→ ABOUT THIS TASK
Print the lines below exactly as written, with none missing.

→ DATA EXTRACT
functional the cell is held at r²SCAN's lattice, and the host's sites and the distances between them are r²SCAN's. At each charge r²SCAN relaxed many starts in the small cell (sites, bonds made or broken, spins and random moves), and the best of those in the main cell. HSE06 then relaxed the best few at the charges that might be stable, with further starts where a carrier might settle on one atom. PBE0, whose gap is wider, relaxed HSE06's lowest states again. Charged cells have Kumagai and Oba's correction (Phys. Rev. B 89, 195205), by our own code, with the static permittivity. Band edges are the perfect crystal's in the same functional, a hybrid's from a coarse mesh plus r²SCAN's change to a fine one, and they aren't shifted to the measured gap. As a check of the size, r²SCAN's lowest structures were relaxed again in the large cell. There is no spin–orbit coupling, dispersion term or vibrational energy. Each run's spin is collinear and fixed. Open shells with no net spin were tried only on dangling bonds in a covalent crystal, or where some moments had turned over by themselves. Holes on separate anions were mostly tried only with parallel spins, so their net spin is undecided.", "known_error": "Against 60 measured levels of pairs, most of them in Si and none a deep one in an oxide, this method's HSE06 missed by 0.09 eV on average and by at most 0.42, so close levels or spins may be in the wrong order, and 14 of the 60 came out metastable or at or beyond a band's edge. Against 18 measured binding energies HSE06 missed by 0.21 eV on average and by at most 0.74, nearly always binding too strongly. Other functionals' values weren't checked against measurements. Levels in wide-gap oxides and nitrides are probably less sure, since they move with the share of exact exchange. The large cell moved about 95% of r²SCAN's levels and bindings by 0.09 eV or less, though it tends to move a layered host's further. Searching 61 defects again, with three times the random moves, found a lower state in HSE06 for 5 of them, by 0.2 to 0.5 eV, and at 7 of 183 stable charges.", "definitions": "The two parts are nearest neighbours of their kinds of site, and an interstitial lies beside its partner or on an atom beside it. A binding energy is the separate parts' energy less the pair's, so it's positive where they attract. At a fixed charge the parts share it in the cheapest way that their counted states allow, which may leave a hole (h⁺) or an electron (e⁻) to the crystal. At a given Fermi level each has its own stable charge, and electrons come and go at that level. A neutral defect is the lowest of its neutral state and its charged ones with their carriers given to the crystal, at the band's edge or self-trapped. Each charge has the lowest sites, shape and spin that were found for it, so a level may join states on unlike sites. Levels are thermodynamic. Stable charges, structures and unlabelled values are HSE06's. A level at or just beyond an edge is of a localised state, and may lie inside the real gap, above all where HSE06's is too narrow. Another functional's values are for the same charges, from its own valence band, and may lie outside its own gap. They're left out where no such state was obtained 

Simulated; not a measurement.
{"formula": "Sc4HfAl2", "space_group": "R-3m", "property": "a calculation that gave no result", "of": {"calculation": "magnetocrystalline anisotropy", "settings": {"functional": "r2SCAN", "self-consistent": false}}, "method": {"name": "magnetocrystalline anisotropy, for the crystal as relaxed in r²SCAN", "program": "dft"}, "caution": "The crystal's structure or ground state is in some doubt; see the notes after the results.", "structure": {"cell": {"a": 4.853, "c": 22.09}, "sites": [["Sc", "6c", 0, 0, 0.1349], ["Sc", "6c", 0, 0, 0.407], ["Hf", "3a", 0, 0, 0], ["Al", "6c", 0, 0, 0.2713]], "relaxed_in": "r²SCAN", "starting_structure": "a calculated one from the Alexandria database"}, "ground_state": {"method": "r²SCAN", "program": "dft", "energy_above_hull_meV_per_atom": 88, "magnetic_order": "antiferromagnetic"}, "notes_on_the_results": {"notes": ["The anisotropy is not settled, since the spins' response to spin–orbit coupling could not be solved.", "The remaining notes are on the crystal's structure and ground state.", "Only some starts reach its moments, and DFT often gives such a metal moments that the real one lacks, so this one's may not be real."]}, "run_times": {"this_calculation": ["r²SCAN single point with force-theorem magnetic anisotropy, stopped by an error (14 atoms, 128 k-points, spin-polarised): 26 s on 16 vCPUs (AMD EPYC)."]}}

→ RESULT OF THE EXERCISE
functional the cell is held at r²SCAN's lattice, and the host's sites and the distances between them are r²SCAN's. At each charge r²SCAN relaxed many starts in the small cell (sites, bonds made or broken, spins and random moves), and the best of those in the main cell. HSE06 then relaxed the best few at the charges that might be stable, with further starts where a carrier might settle on one atom. PBE0, whose gap is wider, relaxed HSE06's lowest states again. Charged cells have Kumagai and Oba's correction (Phys. Rev. B 89, 195205), by our own code, with the static permittivity. Band edges are the perfect crystal's in the same functional, a hybrid's from a coarse mesh plus r²SCAN's change to a fine one, and they aren't shifted to the measured gap. As a check of the size, r²SCAN's lowest structures were relaxed again in the large cell. There is no spin–orbit coupling, dispersion term or vibrational energy. Each run's spin is collinear and fixed. Open shells with no net spin were tried only on dangling bonds in a covalent crystal, or where some moments had turned over by themselves. Holes on separate anions were mostly tried only with parallel spins, so their net spin is undecided.", "known_error": "Against 60 measured levels of pairs, most of them in Si and none a deep one in an oxide, this method's HSE06 missed by 0.09 eV on average and by at most 0.42, so close levels or spins may be in the wrong order, and 14 of the 60 came out metastable or at or beyond a band's edge. Against 18 measured binding energies HSE06 missed by 0.21 eV on average and by at most 0.74, nearly always binding too strongly. Other functionals' values weren't checked against measurements. Levels in wide-gap oxides and nitrides are probably less sure, since they move with the share of exact exchange. The large cell moved about 95% of r²SCAN's levels and bindings by 0.09 eV or less, though it tends to move a layered host's further. Searching 61 defects again, with three times the random moves, found a lower state in HSE06 for 5 of them, by 0.2 to 0.5 eV, and at 7 of 183 stable charges.", "definitions": "The two parts are nearest neighbours of their kinds of site, and an interstitial lies beside its partner or on an atom beside it. A binding energy is the separate parts' energy less the pair's, so it's positive where they attract. At a fixed charge the parts share it in the cheapest way that their counted states allow, which may leave a hole (h⁺) or an electron (e⁻) to the crystal. At a given Fermi level each has its own stable charge, and electrons come and go at that level. A neutral defect is the lowest of its neutral state and its charged ones with their carriers given to the crystal, at the band's edge or self-trapped. Each charge has the lowest sites, shape and spin that were found for it, so a level may join states on unlike sites. Levels are thermodynamic. Stable charges, structures and unlabelled values are HSE06's. A level at or just beyond an edge is of a localised state, and may lie inside the real gap, above all where HSE06's is too narrow. Another functional's values are for the same charges, from its own valence band, and may lie outside its own gap. They're left out where no such state was obtained 

Simulated; not a measurement.
{"formula": "Sc4HfAl2", "space_group": "R-3m", "property": "a calculation that gave no result", "of": {"calculation": "magnetocrystalline anisotropy", "settings": {"functional": "r2SCAN", "self-consistent": false}}, "method": {"name": "magnetocrystalline anisotropy, for the crystal as relaxed in r²SCAN", "program": "dft"}, "caution": "The crystal's structure or ground state is in some doubt; see the notes after the results.", "structure": {"cell": {"a": 4.853, "c": 22.09}, "sites": [["Sc", "6c", 0, 0, 0.1349], ["Sc", "6c", 0, 0, 0.407], ["Hf", "3a", 0, 0, 0], ["Al", "6c", 0, 0, 0.2713]], "relaxed_in": "r²SCAN", "starting_structure": "a calculated one from the Alexandria database"}, "ground_state": {"method": "r²SCAN", "program": "dft", "energy_above_hull_meV_per_atom": 88, "magnetic_order": "antiferromagnetic"}, "notes_on_the_results": {"notes": ["The anisotropy is not settled, since the spins' response to spin–orbit coupling could not be solved.", "The remaining notes are on the crystal's structure and ground state.", "Only some starts reach its moments, and DFT often gives such a metal moments that the real one lacks, so this one's may not be real."]}, "run_times": {"this_calculation": ["r²SCAN single point with force-theorem magnetic anisotropy, stopped by an error (14 atoms, 128 k-points, spin-polarised): 26 s on 16 vCPUs (AMD EPYC)."]}}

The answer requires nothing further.